At the beginning of that timeless classic Chariots of Fire, John Gielgud stands to address a room of students newly arrived at their Cambridge college and states ‘You, the new college…examine yourselves; let each of you discover where your true chance of greatness lies, for the sake of your college and your country, seize this chance; rejoice in it; and let no power or persuasion deter you in your task’. In the film at least, the idea of a college is that of community, of pride and of competition, and these are just some of the traditions which Durham has adopted within its own collegiate system. When I look back on my university experience 20 years from now, it will be memories of college that I think back on most fondly, of being greeted by a gyrating stag on my first day at Collingwood, of formals and balls. But in a sense the most satisfying aspect of college life is the rivalries that emerge as a result, and the chance to compete, as Gielgud says, ‘for the sake of your college’.

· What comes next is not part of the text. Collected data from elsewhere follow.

Computed values

compound	space group	case	method	remark	result	experiment
V2SnO6	No. 162	spins antiparallel between neighbouring (0001) planes	DFT-LDA	-	N(E) within ~0.4 eV of E_F 0.503 states/eV per atom; largest atomic spin magnetic moment 0.667 μB	-
NbCoGe	No. 62	uniaxial strain ∥ [001]: +1.5%	vdW-DF2	-	N(E) within ~0.4 eV of E_F 0.634 states/eV per atom	-
Sc2Ti2BiSb	Cmmm	-	r²SCAN+SOC	-	N(E) within ~0.4 eV of E_F 1.071 states/eV per atom	-
NbCu6Al5	Cmmm	-	GGA-PBEsol	doubtful: it relaxed to a cell whose proportions differ from the given one's by over 8%	N(E) within ~0.4 eV of E_F 0.414 states/eV per atom	-
NiAg	No. 51	magnetic ordering: ferromagnetic	DFT-LDA	-	N(E) within ~0.4 eV of E_F 1.488 states/eV per atom; spin polarization around the Fermi energy -36.26 %; largest atomic spin magnetic moment 0.286 μB	-
HfMn2Zn3	No. 123	-	AM05	-	N(E) within ~0.4 eV of E_F 0.668 states/eV per atom; largest atomic spin magnetic moment 3.190 μB	-
Co2B	Fddd	spins alternating (100) planes	r2SCAN meta-GGA	-	N(E) within ~0.4 eV of E_F 0.716 states/eV per atom; largest atomic spin magnetic moment 1.638 μB; energy relative to the ferromagnetically initialized state 60.37 meV per Co atom	Co2B (tetragonal CuAl2-type, I4/mcm): ordered moment = 0.8 μB (for Co)
TiNbO4	No. 12	-	DFT-LDA	-	N(E) within ~0.4 eV of E_F 0.563 states/eV per atom	-
PuTl3	No. 221	-	DFT-LDA	-	N(E) within ~0.4 eV of E_F 1.740 states/eV per atom; largest atomic spin magnetic moment 5.265 μB	-
Hf4CoP	No. 124	-	GGA-PBEsol	-	N(E) within ~0.4 eV of E_F 0.884 states/eV per atom	-
Pd2AlSn	No. 14	[001] axis strained by -2.4%, remaining dimensions unchanged	r2SCAN meta-GGA	doubtful	N(E) within ~0.4 eV of E_F 0.251 states/eV per atom; energy difference ΔE with respect to the unstrained lattice 6.263 meV/atom	-
Pd3CoPtNi7	No. 25	-	HSE06 hybrid DFT	-	N(E) within ~0.4 eV of E_F 0.371 states/eV per atom; spin polarization around the Fermi energy -40.09 %; largest atomic spin magnetic moment 2.396 μB	-
Mn5FeC2	No. 31	at a pressure of 6 GPa	r2SCAN meta-GGA	-	N(E) within ~0.4 eV of E_F 1.092 states/eV per atom	-
MgMnRu2	No. 166	+1.5% (0001) biaxial strain	HSE06 hybrid DFT	-	N(E) within ~0.4 eV of E_F 0.628 states/eV per atom; spin polarization around the Fermi energy -26.97 %; largest atomic spin magnetic moment 3.821 μB	-
AlVO3	No. 12	uud spin arrangement	GGA-PBEsol	-	N(E) within ~0.4 eV of E_F 0.511 states/eV per atom; spin polarization around the Fermi energy 26.32 %; largest atomic spin magnetic moment 1.647 μB; E − E(FM start) 70.75 meV per V atom	-
VMoP2	No. 156	-	v2-sregTM	-	N(E) within ~0.4 eV of E_F 0.513 states/eV per atom	-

Some people may scorn inter-collegiate rivalries, but within Durham’s sporting culture the tension of competition is surprisingly apparent, as students often seem to rally around the idea of representing and upholding the reputation of their college. I was made to think about the intensity of this rivalry whilst exhausted in the middle of the Tyne during the DU Winter Cup Challenge boat race as our Collingwood boat clashed with an equally exhausted Hatfield crew. The ferocity of response from both crews in the presence of this new opposition was a representation of everything a sporting rivalry should be, and due to the size of colleges, every student has the chance to compete and represent their Durham College at any level.

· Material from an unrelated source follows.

{"formula": "InGa₅BSb₇", "sg": "R3m", "xc": "HSE12s", "volume [Å³/atom]": 28.1}
{"formula": "La₂GaFeO₆", "sg": "R3̄", "xc": "optB86b-vdW", "remark": "not the ground state", "largest spin moment on one atom [μB]": 3.950}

It seems no matter what we do, there is always a chance for college allegiance. And those “chance” moments are rarely left to slip by. Because if you’re not too busy “storming the castle” with your college army (possibly dressed in togas, all sense of historical chronology abandoned), when opportunity strikes, you’ll come across the unique phenomenon that is “trophying”. Despite the fact that in the real world this would be considered minor theft, somehow members of one college taking items from another as a trophy of their escapades is not only seen as acceptable and hilarious but a perfect demonstration of college loyalty. Indeed, some trophying tales have become Durham legend and coveted items are now subjected to extra measures of protection (note the statue in Castle bar now chained down). If that’s not your style, there’s pretty much any other activity to choose from. Students can now even vote on Durham One for the college fashion show that they are most looking forward to. Do we all just crave one more level on which to compete, and thus feel it is acceptable to settle any debate with “ah, but you’re from college X so that makes you automatically wrong”?

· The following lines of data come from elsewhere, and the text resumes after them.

First-principles data

Q: What does HSE06+D3 give for triclinic C9H11ClN2O [P-1] (at p = 0.5 GPa)?
A: The V/N is 9.6 Å³/atom.
Experimentally, C9H11ClN2O (P-1) at ambient pressure has a volume of 10.41 Å³/atom (293 K, diffraction).

Q: What does r2SCAN+D3(BJ) give for C10H18Br2N4S2Sn [P-1] (+2.4% uniaxial strain along [010]) (remark: doubtful: the cells may differ in a second way, such as a distortion that only some of them made, so their differences needn't come from the stated change)?
A: The V/N is 11.3 Å³/atom.
When unstrained C10H18Br2N4S2Sn (P-1) is measured, the volume is 11.75 Å³/atom (293 K, diffraction).

Q: What does r²SCAN give for monoclinic Ag2CuPS4 [C2]?
A: The V/N is 19.9 Å³/atom.

Task: estimate the PBEsol result for wurtzite zinc telluride (biaxial ε∥ = -0.8%, (10-10) plane).
Answer: V/N 27.7 Å³/atom
In experiments on unstrained ZnTe (P63mc), the volume is 27.59 Å³/atom (diffraction).

Q: What does r2SCAN+D3(BJ) give for monoclinic PtTa2S4Se2 [C2/m] (uniaxially strained by +1.2% along [010])?
A: The V/N is 20.4 Å³/atom.

Q: What does PBEsol give for tetragonal Mn4Al4Si3Ge [I4mm] (non-spin-polarized)?
A: The V/N is 13.8 Å³/atom.

Q: What does PBEsol give for Zr3In2S6 [C2/m]?
A: The V/N is 22.5 Å³/atom.

Q: What does HSE06 give for hexagonal Sr3Ta2O3S4 [P6_3]?
A: The V/N is 20.8 Å³/atom.

Q: What does r²SCAN give for HfTa2C [Cmmm]?
A: The V/N is 16.0 Å³/atom.

Q: What does PET-OMat-S (machine-learned potential) give for triclinic V2AgO6 [P-1]?
A: The V/N is 14.6 Å³/atom.

Task: estimate the PET-OMat-S (machine-learned potential) result for tetragonal TiNiSi2 [P4/mmm].
Answer: V/N 12.8 Å³/atom

Q: What does r²SCAN give for trigonal Ga4N2PAs [P3m1] (P3m1 ordering, 10% unlike pairs)?
A: The V/N is 16.1 Å³/atom.

Task: estimate the r2SCAN+D3(BJ) result for triclinic C12H4F4Cl2O2 [P-1].
Answer: V/N 12.4 Å³/atom

Task: estimate the PBEsol result for orthorhombic aluminum tetraoxycarbide (Al4CO4) [Cmc2_1].
Answer: V/N 12.5 Å³/atom
In experiments on it, the volume is 12.46 Å³/atom (diffraction).

Task: estimate the r²SCAN result for ZrNiGe [Pnma].
Answer: V/N 15.5 Å³/atom

Q: What does MACE-MPA-0 (machine-learned potential) give for ZnHfNbC [P2/m]?
A: The V/N is 15.6 Å³/atom.

Q: What does SevenNet-l3i5+D3(BJ) (machine-learned potential) give for hexagonal ordered BCl1.5I1.5 [P-6] (at p = 1 GPa)?
A: The V/N is 30.4 Å³/atom.

Q: What does GFN1-xTB (tight binding) give for rhombohedral Ga3Al2P4As [R3m] (biaxial ε∥ = +1.5%, (0001) plane)?
A: The V/N is 22.7 Å³/atom.

Q: What does PBEsol give for orthorhombic SrTi2O4 [Cmcm]?
A: The V/N is 11.1 Å³/atom.

Q: What does r²SCAN give for tetragonal AuAg8 [I4/mmm]?
A: The V/N is 17.3 Å³/atom.

Task: estimate the PBEsol result for BaAg2AlSe4 [I-42m].
Answer: V/N 25.0 Å³/atom

Q: What does r²SCAN give for tetragonal Au3Mg4 [I4/mmm] (biaxial ε∥ = +2.4%, (110) plane)?
A: The V/N is 19.1 Å³/atom.

Q: What does PET-MAD-S 1.6 (machine-learned potential) give for trigonal In3AlGa2As3Sb3 [P31m]?
A: The V/N is 28.8 Å³/atom.

Task: estimate the HSE06 result for orthorhombic NbPdSi [Pnma].
Answer: V/N 14.9 Å³/atom

Task: estimate the LDA+SOC result for rhombohedral WAl5 [R32] (biaxial ε∥ = -2%, (10-10) plane).
Answer: V/N 14.4 Å³/atom

Q: What does LDA give for rhombohedral Ti3NiTe6 [R-3]?
A: The V/N is 22.6 Å³/atom.

Task: estimate the PET-OMat-S (machine-learned potential) result for tetragonal Fe5Ga [P4/mmm].
Answer: V/N 11.9 Å³/atom

Q: What does r2SCAN+D3(BJ) give for monoclinic Y3ScIn4O12 [Pm]?
A: The V/N is 12.6 Å³/atom.

Task: estimate the r²SCAN result for monoclinic SrZrTi2O7 [C2].
Answer: V/N 14.7 Å³/atom

Q: What does HSE06 give for tetragonal Fe4CoNi3 [P4/mmm]?
A: The V/N is 11.7 Å³/atom.

Q: What does r²SCAN give for Pb4CdS2Se3 [R3m] (at 2 GPa)?
A: The V/N is 26.1 Å³/atom.

Task: estimate the PBEsol result for B2 PtTi [Pm-3m] (at 16 GPa).
Answer: V/N 14.5 Å³/atom
Experiment gives PtTi (Pm-3m) at ambient pressure a volume of 16.26 Å³/atom (diffraction).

Or perhaps it’s simply that when you join a college, as everyone at Durham must, you automatically join a team; one in which you are included straight from go, which provides endless fun, and which doesn’t involve getting up at 5.30am for practice (a win-win situation, clearly). This team also seems to be one in which you are automatically enrolled into an enmity with Hatfield, as is the rest of the world (sorry guys). As freshers, you eat in college, live there, socialise in your college bar, study in your college library (that’s if you managed to find time in first year for any studying) and find yourself automatically calling it home before you ever thought possible. Over the years I’ve never quite found the right response when people ask about the college system. No, it’s not the same as halls, no we don’t take classes there and no, our ‘tutors’ have nothing to do with our academics! Ultimately, I suppose, It’s what you make of it and is thus is different for everyone. But what it is, whatever it is, is Durham.